## WORK ITEM:
Transcribe word for word the lines below from the line with "In experiments on" through the line with "C2/m, No. 12)", ends included.

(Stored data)
*** Begin section ***

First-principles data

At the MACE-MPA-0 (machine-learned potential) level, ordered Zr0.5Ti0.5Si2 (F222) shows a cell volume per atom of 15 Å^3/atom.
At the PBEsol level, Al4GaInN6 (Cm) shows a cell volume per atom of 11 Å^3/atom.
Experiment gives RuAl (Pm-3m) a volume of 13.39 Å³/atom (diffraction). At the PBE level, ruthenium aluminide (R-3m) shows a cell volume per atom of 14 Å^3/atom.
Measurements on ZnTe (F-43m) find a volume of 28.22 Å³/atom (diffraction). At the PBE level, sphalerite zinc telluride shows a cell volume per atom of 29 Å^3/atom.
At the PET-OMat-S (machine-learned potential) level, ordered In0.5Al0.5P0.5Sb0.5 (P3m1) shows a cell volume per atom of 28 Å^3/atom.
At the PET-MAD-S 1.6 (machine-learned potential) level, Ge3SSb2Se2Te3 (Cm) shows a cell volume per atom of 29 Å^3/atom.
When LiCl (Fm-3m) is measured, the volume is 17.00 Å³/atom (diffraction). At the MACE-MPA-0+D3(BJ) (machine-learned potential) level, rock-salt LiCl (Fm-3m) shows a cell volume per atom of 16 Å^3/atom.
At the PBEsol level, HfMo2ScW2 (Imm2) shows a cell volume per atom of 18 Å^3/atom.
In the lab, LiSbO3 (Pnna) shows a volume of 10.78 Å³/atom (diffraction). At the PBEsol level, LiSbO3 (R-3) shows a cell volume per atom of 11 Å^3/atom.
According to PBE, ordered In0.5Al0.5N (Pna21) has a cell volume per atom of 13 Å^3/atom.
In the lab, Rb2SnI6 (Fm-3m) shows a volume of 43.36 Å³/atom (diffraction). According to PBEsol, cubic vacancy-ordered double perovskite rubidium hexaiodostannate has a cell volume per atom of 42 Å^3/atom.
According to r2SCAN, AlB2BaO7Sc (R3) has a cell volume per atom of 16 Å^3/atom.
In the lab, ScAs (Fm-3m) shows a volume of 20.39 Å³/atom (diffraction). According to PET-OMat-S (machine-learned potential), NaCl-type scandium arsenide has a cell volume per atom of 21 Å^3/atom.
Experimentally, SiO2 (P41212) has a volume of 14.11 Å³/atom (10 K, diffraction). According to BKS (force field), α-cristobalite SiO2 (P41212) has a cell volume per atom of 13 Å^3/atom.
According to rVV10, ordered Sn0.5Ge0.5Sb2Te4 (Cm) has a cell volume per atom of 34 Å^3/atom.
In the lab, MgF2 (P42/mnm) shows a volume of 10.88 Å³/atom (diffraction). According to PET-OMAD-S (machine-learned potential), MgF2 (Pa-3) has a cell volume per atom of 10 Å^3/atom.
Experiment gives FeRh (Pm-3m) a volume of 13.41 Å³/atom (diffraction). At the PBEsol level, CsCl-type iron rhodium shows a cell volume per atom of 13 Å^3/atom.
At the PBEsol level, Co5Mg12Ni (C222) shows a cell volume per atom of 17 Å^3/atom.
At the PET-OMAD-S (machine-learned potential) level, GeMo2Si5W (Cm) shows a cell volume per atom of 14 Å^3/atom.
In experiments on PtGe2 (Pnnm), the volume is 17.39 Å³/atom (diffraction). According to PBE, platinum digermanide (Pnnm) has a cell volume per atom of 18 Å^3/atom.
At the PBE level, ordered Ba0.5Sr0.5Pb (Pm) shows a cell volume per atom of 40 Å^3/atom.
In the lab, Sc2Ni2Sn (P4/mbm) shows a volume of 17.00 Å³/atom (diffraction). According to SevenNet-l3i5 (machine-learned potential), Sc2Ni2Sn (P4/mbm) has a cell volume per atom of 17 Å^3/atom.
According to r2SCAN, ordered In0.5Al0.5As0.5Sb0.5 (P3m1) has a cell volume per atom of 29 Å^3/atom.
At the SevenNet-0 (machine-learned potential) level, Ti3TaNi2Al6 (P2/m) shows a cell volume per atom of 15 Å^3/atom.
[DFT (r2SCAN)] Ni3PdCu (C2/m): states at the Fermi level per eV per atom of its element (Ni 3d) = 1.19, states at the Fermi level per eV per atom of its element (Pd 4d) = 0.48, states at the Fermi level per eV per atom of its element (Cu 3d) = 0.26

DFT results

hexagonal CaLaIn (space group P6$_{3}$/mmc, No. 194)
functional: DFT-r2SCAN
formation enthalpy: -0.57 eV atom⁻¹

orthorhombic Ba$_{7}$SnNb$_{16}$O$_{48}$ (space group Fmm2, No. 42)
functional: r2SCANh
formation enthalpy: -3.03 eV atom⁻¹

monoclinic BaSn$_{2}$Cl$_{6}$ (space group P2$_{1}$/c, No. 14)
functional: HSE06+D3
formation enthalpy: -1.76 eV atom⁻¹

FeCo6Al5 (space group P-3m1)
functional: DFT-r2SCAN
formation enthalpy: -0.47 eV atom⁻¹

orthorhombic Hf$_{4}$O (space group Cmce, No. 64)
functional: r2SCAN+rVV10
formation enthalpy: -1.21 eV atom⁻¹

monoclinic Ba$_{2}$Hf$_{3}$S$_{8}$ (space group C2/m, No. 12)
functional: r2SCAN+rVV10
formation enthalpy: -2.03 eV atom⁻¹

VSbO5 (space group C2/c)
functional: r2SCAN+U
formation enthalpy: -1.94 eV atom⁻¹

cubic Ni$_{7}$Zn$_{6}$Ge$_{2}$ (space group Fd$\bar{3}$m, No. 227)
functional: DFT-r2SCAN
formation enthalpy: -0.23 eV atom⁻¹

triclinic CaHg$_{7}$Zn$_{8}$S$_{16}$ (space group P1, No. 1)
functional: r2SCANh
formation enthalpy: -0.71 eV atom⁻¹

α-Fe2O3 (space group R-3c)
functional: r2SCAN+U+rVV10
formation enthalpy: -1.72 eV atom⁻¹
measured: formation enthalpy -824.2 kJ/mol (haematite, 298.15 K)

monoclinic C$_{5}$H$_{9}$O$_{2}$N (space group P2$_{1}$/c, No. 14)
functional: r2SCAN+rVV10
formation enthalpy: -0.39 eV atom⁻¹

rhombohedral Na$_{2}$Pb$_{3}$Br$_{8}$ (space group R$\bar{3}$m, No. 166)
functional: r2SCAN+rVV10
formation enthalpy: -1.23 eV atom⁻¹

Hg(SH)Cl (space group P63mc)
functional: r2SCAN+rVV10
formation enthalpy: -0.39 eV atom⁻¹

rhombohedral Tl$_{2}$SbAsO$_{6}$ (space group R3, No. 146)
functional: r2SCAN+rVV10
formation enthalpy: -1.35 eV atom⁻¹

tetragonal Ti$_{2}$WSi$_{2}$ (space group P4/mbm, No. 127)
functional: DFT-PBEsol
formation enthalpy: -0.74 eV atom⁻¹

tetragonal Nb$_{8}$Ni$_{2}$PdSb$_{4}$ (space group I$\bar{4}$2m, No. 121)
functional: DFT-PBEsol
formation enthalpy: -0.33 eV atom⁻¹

*** End section ***

## ANSWER FOR THIS EXERCISE:
In experiments on PtGe2 (Pnnm), the volume is 17.39 Å³/atom (diffraction). According to PBE, platinum digermanide (Pnnm) has a cell volume per atom of 18 Å^3/atom.
At the PBE level, ordered Ba0.5Sr0.5Pb (Pm) shows a cell volume per atom of 40 Å^3/atom.
In the lab, Sc2Ni2Sn (P4/mbm) shows a volume of 17.00 Å³/atom (diffraction). According to SevenNet-l3i5 (machine-learned potential), Sc2Ni2Sn (P4/mbm) has a cell volume per atom of 17 Å^3/atom.
According to r2SCAN, ordered In0.5Al0.5As0.5Sb0.5 (P3m1) has a cell volume per atom of 29 Å^3/atom.
At the SevenNet-0 (machine-learned potential) level, Ti3TaNi2Al6 (P2/m) shows a cell volume per atom of 15 Å^3/atom.
[DFT (r2SCAN)] Ni3PdCu (C2/m): states at the Fermi level per eV per atom of its element (Ni 3d) = 1.19, states at the Fermi level per eV per atom of its element (Pd 4d) = 0.48, states at the Fermi level per eV per atom of its element (Cu 3d) = 0.26

DFT results

hexagonal CaLaIn (space group P6$_{3}$/mmc, No. 194)
functional: DFT-r2SCAN
formation enthalpy: -0.57 eV atom⁻¹

orthorhombic Ba$_{7}$SnNb$_{16}$O$_{48}$ (space group Fmm2, No. 42)
functional: r2SCANh
formation enthalpy: -3.03 eV atom⁻¹

monoclinic BaSn$_{2}$Cl$_{6}$ (space group P2$_{1}$/c, No. 14)
functional: HSE06+D3
formation enthalpy: -1.76 eV atom⁻¹

FeCo6Al5 (space group P-3m1)
functional: DFT-r2SCAN
formation enthalpy: -0.47 eV atom⁻¹

orthorhombic Hf$_{4}$O (space group Cmce, No. 64)
functional: r2SCAN+rVV10
formation enthalpy: -1.21 eV atom⁻¹

monoclinic Ba$_{2}$Hf$_{3}$S$_{8}$ (space group C2/m, No. 12)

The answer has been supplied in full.